As I continue to send in manuscripts to publishers and attend writer’s conferences and utilize the tools provided from critique groups, I have decided to self-publish my first children’s book call “Filthy Frannie”.
Even this process has been quite a process. After finding an amazing illustrator I, again, thought I was ready to go. But I found I had to have a printer which then involved a designer to layout the book with the requirements necessary to be ready for print. I am in the middle of this process right now. It is an anxious and exciting time. Exciting to see it all come together but the process takes the “rose colored glasses” off. I sometimes fear that what I am doing is ridiculous or that I will be an instant failure. I also have found that, at this point, I don’t really love the book anymore. Mostly because for me anytime it takes effort and consistancy I usually give up and find something new to be passionate about.
However, I love Frannie so I continue to move forward in an effort to see her come to press.
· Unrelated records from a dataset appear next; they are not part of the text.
Simulation summary

Pt2 Sn5, (10-11) film, about 8 Å thick
functional: SG4
D(E) averaged from about 0.2 eV below to about 0.2 eV above EF: 0.450 states/eV per atom

Ti3Ta2NbRu6 in Fmm2, V substituting for Ti (site 3 of 3), 1 in 6
functional: HSE
remark: doubtful: it includes the strain energy of another functional's geometry
ΔE_sub: 0.66 eV

NaMgIrH6 in F-43m, Mn substituting for Ir, 1 in 4
functional: HSE
computed E_gap (HOMO-LUMO): 2.886 eV
total magnetization of the cell: 2 μB
highest spin magnetic moment among all atomic sites: 2.082 μB

Ag2 Ge1 Hg1 S4 in I-42m, no. 121
functional: HSE
computed largest gap near EF: 1.234 eV
computed E_gap (HOMO-LUMO): 1.234 eV

hexagonal TaSi2, Na-for-Si substitution, 16.7% Na
functional: r²SCAN
D(E) averaged from about 0.4 eV below to about 0.4 eV above EF: 0.431 states/eV per atom

Cu1 O8 P2 Zn2 in P-1, no. 2
functional: GGA-PBEsol
mh* (harmonic average over directions): 2.788 m_e
Voigt–Reuss–Hill shear modulus: 42.46 GPa
E_VRH: 110.2 GPa
highest spin magnetic moment among all atomic sites: 0.624 μB
Poisson's ratio (Voigt–Reuss–Hill average): 0.298
vL (polycrystal): 5.777 km s⁻¹

Nb5Mo4Al in P4/mmm, neutral H interstitial, 40-atom cell
functional: r²SCAN
maximum atomic displacement in the host lattice: 0.069 Å

ordered RuGe0.5Si0.5 in Fm-3m, no. 225
functional: PET-OMat-S (machine-learned potential)
lowest ω_opt(Γ) (< 0 if imaginary): 183.0 1/cm

Mg2CdZnTe4 in R3m, (11-20) surface, 9.0 Å film
functional: HISS
computed minimum vertical band gap: 3.151 eV

Si2CSn in Fmm2, (100) surface, 16.5 Å film
functional: r²SCAN
electron affinity χ: 4.08 eV

Mg2 O4 Si1 in Cmc2_1, no. 36, Ru-for-Si substitution, 1 in 6
functional: WC
remark: doubtful: differences from other cells or methods may come from unequal k-meshes, smearings or other settings
highest spin magnetic moment among all atomic sites: 1.315 μB

Ag1 Mg1 Sr1 Zn1 in R3m, no. 160, neutral antisite Ag on the Mg sublattice, 32-atom cell
functional: r²SCAN
D(E) averaged from about 0.4 eV below to about 0.4 eV above EF: 0.520 states/eV per atom

Cr1 Hf3 N4 Ti1 in Cm, no. 8
functional: HSE03
computed band gap Eg: 0.00 eV

Cd5 S1 Se1 Te3(11-20) slab in R3m, no. 160, 8.9 Å film
functional: SCAN+rVV10
remark: doubtful: it includes the strain energy of another functional's geometry
E_surf: 0.33 J m⁻²

Ti2Ru3RhAl2 in Pmm2, neutral Rh vacancy, 32-atom cell
functional: r2SCAN+rVV10
D(E) averaged from about 0.4 eV below to about 0.4 eV above EF: 0.332 states/eV per atom

Au1 Pt1 Sn4 in P4/mmm, no. 123
functional: GGA-PBEsol
remark: without LO-TO splitting
highest optical phonon frequency at Γ: 159 1/cm

Al4 As4 In1 P1 in Cm, no. 8
functional: GGA-PBEsol
mh* (harmonic average over directions): 0.242 m_e
Voigt–Reuss–Hill shear modulus: 37.67 GPa
E_VRH: 96.09 GPa
Poisson's ratio (Voigt–Reuss–Hill average): 0.275
empirically estimated Vickers hardness: 5.689 GPa

W2C3 in Imm2
functional: r²SCAN
computed band gap Eg: 0.00 eV

Au1 Hf1 Hg1 Li3 in P3m1, no. 156
functional: r²SCAN
remark: doubtful: the cell and its end members may not have kept one structure
energy relative to the composition-weighted average of HfAu4Hg and HfLi4Hg in their C2/m forms: -264.2 meV/atom

Cu2 Fe1 Pt1(100) slab in I-4m2, no. 119, 3.7 Å film
functional: r²SCAN
D(E) averaged from about 0.2 eV below to about 0.2 eV above EF: 0.616 states/eV per atom
highest spin magnetic moment among all atomic sites: 3.445 μB

Cl2 F1 H1 Sr2 in P-4m2, no. 115, neutral Cl vacancy, 24-atom cell
functional: GGA-PBEsol
total magnetization of the cell: 1 μB
highest spin magnetic moment among all atomic sites: 0.019 μB

Al5 As3 In1 P3 in P3m1, no. 156, neutral antisite P on the As sublattice (site 1 of 3), 36-atom cell, from the pure elements
functional: HSE
remark: doubtful: it includes the strain energy of another functional's geometry
formation energy: -0.15 eV

Al2 In6 N5 P3 in Cm, no. 8, neutral native N interstitial, 32-atom cell
functional: TASK
D(E) averaged from about 0.4 eV below to about 0.4 eV above EF: 0.097 states/eV per atom

Ag1 Ca1 S3 Y1(100) slab in P2_1/m, no. 11, 21.9 Å film
functional: LDA
remark: doubtful: it includes the strain energy of another functional's geometry
E_surf: 1.00 J m⁻²

Ag1 Ba1 Ge2 Mg1 in I-4m2, no. 119
functional: GGA-PBEsol
elastic stiffness coefficient c33: 93.67 GPa
elastic stiffness coefficient c44: 50.04 GPa
Poisson's ratio (Voigt–Reuss–Hill average): 0.222
vL (polycrystal): 4.263 km s⁻¹
aggregate shear-wave velocity VS: 2.548 km s⁻¹
Debye characteristic temperature from elastic data: 295.8 K

Pt1 S8 Sn2 V1 in Cm, no. 8
functional: r2SCAN+D3(BJ)
average layer spacing d_avg: 5.808 Å

C1 Ge3(11-20) slab in R-3m, no. 166, 5.4 Å film
functional: HSE
remark: doubtful: it includes the strain energy of another functional's geometry
E_surf: 0.57 J m⁻²

Ga1 Ir2 Si1 Y1(100) slab in P4/nmm, no. 129, 10.2 Å film
functional: r2SCAN+SOC
work function: 4.21 eV

ZrRu2Sn in Fm-3m, neutral Ru-on-Sn antisite, 32-atom cell, from the pure elements
functional: GGA-PBEsol
formation energy: 3.29 eV

Ti3Ru8Al5 in I4mm, neutral Ru vacancy (site 4 of 4), 32-atom cell
functional: optPBE-vdW
D(E) averaged from about 0.4 eV below to about 0.4 eV above EF: 0.621 states/eV per atom

MgMnSn4 in Fmmm, Cu substituting for Mn, 1 in 4
functional: PBEsol+DMFT
largest local d moment surviving at long times in the paramagnet: 0.998 μB
largest unscreened (instantaneous) d-shell local moment: 2.302 μB

Ag1 Co2 Cu1 in I4/mmm, no. 139, neutral Co vacancy, 36-atom cell, from the pure elements
functional: r²SCAN
formation energy: 1.12 eV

Not for the fame but to leave something of myself behind for my family. If I never do anything but give these books as gifts to my grandchildren, nieces and nephews and great nieces and nephews I will feel successful at this point.
One of the biggest steps and, I would declare, the most important first step in this process is to find a circle of support because you will need it. My friends and family continue to cheer me forward. My critique group continue to give me feedback and are not afraid to say…not quite good enough, redo it. When this first happened, I was so attached to what I had written I thought everyone was crazy but just as the story goes…if three or more people tell you you have a wart on your nose you better take a look…I decided when two or more people had the same feedback I would look at what they said and see if changes could or should be made. It is still my work, though, so I made the final call. I have that luxury still, right now, because I have no publisher or editor but myself. I hope to have a publisher someday but until I will keep you informed of the process and my successes. Fingers crossed!